> _Exercise details_: According to the Breach Inlet text below, what is Long Island called today?

> _Provided text_:
-- -- --

Sunday, September 26, 2010

Present Day Breach Inlet

The historical marker at Breach Inlet today

The sign that Clinton wished was posted in 1776 taken from the Patriot side on Sullivan's Island facing Long Island (Isle of Palms today). A duplicate sign is one on the other side of the inlet also.

View near the point of the patriot fortifications on Sullivan's Island.

Clinton's view from Long Island of Sullivan's Island,  notice Hamlin Creek and the marsh to the right of Sullivan's Island.

Good view of Breach Inlet from the Long Island point of view on the Hamlin Creek side.  Notice how the marsh would of  played a major role in Clinton developing his plan of attack.

-- -- --

> _Material provided_:
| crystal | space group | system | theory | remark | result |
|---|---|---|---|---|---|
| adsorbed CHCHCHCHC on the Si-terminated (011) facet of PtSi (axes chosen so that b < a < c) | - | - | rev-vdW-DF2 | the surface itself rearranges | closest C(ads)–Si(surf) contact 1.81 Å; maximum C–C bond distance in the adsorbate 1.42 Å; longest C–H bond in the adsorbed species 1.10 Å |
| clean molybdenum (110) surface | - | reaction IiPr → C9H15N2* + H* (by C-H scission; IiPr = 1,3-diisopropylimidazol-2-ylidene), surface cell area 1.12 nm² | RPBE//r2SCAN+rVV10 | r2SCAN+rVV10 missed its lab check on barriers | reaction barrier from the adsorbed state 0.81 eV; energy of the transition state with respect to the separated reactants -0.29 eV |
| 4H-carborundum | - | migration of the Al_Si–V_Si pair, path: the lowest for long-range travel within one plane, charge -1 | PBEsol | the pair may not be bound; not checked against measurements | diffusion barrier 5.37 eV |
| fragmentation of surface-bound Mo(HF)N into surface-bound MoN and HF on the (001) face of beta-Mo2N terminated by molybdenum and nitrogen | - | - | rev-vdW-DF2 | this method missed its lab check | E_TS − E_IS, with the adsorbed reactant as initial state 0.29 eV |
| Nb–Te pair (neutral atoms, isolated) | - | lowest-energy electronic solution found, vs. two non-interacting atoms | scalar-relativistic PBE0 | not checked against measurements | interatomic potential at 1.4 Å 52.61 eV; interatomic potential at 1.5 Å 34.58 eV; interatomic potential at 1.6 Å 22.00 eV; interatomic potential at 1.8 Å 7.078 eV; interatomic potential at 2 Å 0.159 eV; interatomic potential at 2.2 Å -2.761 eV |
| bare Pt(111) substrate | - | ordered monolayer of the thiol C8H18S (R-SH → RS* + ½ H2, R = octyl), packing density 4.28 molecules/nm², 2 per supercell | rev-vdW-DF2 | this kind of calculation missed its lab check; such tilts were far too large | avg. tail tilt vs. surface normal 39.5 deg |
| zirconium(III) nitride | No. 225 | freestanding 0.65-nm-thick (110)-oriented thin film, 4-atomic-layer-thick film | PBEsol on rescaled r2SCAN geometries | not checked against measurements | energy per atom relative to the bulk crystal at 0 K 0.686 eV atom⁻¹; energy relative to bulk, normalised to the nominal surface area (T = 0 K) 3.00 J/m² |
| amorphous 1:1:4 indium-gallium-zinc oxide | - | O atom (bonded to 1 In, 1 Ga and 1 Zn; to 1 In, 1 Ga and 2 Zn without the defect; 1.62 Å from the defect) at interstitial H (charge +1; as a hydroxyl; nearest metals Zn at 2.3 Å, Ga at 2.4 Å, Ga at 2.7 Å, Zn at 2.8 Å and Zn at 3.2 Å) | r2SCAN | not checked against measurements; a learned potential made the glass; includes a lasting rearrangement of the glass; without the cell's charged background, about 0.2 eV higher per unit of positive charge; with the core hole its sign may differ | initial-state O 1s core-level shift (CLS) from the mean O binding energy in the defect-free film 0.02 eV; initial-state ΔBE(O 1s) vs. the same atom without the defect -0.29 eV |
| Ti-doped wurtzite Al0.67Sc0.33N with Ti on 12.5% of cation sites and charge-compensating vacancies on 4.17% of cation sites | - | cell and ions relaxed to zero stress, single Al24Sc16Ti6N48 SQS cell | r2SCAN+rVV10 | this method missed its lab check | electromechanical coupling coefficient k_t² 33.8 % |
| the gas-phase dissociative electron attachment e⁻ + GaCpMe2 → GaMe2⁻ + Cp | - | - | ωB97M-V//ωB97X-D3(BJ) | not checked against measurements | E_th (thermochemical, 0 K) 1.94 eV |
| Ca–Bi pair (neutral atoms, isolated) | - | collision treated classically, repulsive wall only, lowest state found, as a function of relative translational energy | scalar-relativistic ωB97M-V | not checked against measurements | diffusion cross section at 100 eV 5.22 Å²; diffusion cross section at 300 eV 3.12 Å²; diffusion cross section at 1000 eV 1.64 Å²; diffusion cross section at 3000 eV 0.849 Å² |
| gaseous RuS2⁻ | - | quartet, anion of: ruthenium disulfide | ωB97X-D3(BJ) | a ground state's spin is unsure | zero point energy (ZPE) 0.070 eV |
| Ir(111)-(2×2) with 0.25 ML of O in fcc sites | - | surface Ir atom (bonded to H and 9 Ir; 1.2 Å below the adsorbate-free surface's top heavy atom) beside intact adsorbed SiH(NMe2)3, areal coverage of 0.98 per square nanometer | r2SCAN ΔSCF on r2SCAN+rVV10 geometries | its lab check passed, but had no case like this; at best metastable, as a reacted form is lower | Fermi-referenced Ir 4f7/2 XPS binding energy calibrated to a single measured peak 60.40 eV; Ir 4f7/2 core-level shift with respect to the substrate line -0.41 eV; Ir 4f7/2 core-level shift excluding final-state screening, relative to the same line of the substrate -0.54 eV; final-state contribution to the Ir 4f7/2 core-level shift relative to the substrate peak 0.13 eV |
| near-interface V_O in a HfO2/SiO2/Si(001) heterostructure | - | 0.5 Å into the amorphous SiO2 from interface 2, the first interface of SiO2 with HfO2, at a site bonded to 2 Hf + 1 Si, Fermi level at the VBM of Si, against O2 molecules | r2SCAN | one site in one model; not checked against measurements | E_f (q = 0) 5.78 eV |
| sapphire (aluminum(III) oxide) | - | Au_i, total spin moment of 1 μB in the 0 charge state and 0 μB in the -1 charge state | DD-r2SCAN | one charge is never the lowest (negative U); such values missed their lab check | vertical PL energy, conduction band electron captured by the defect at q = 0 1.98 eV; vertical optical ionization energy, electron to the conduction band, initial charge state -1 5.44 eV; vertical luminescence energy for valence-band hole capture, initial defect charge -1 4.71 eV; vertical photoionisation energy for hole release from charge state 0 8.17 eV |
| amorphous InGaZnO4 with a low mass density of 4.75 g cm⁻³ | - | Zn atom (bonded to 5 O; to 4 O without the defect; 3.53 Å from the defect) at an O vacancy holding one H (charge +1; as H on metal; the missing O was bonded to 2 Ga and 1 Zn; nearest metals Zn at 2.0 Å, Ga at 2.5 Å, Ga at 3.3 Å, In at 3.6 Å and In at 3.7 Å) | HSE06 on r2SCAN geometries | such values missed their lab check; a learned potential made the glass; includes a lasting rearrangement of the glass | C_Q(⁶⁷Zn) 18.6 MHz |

-- -- --

> _Problem solution_: Isle of Palms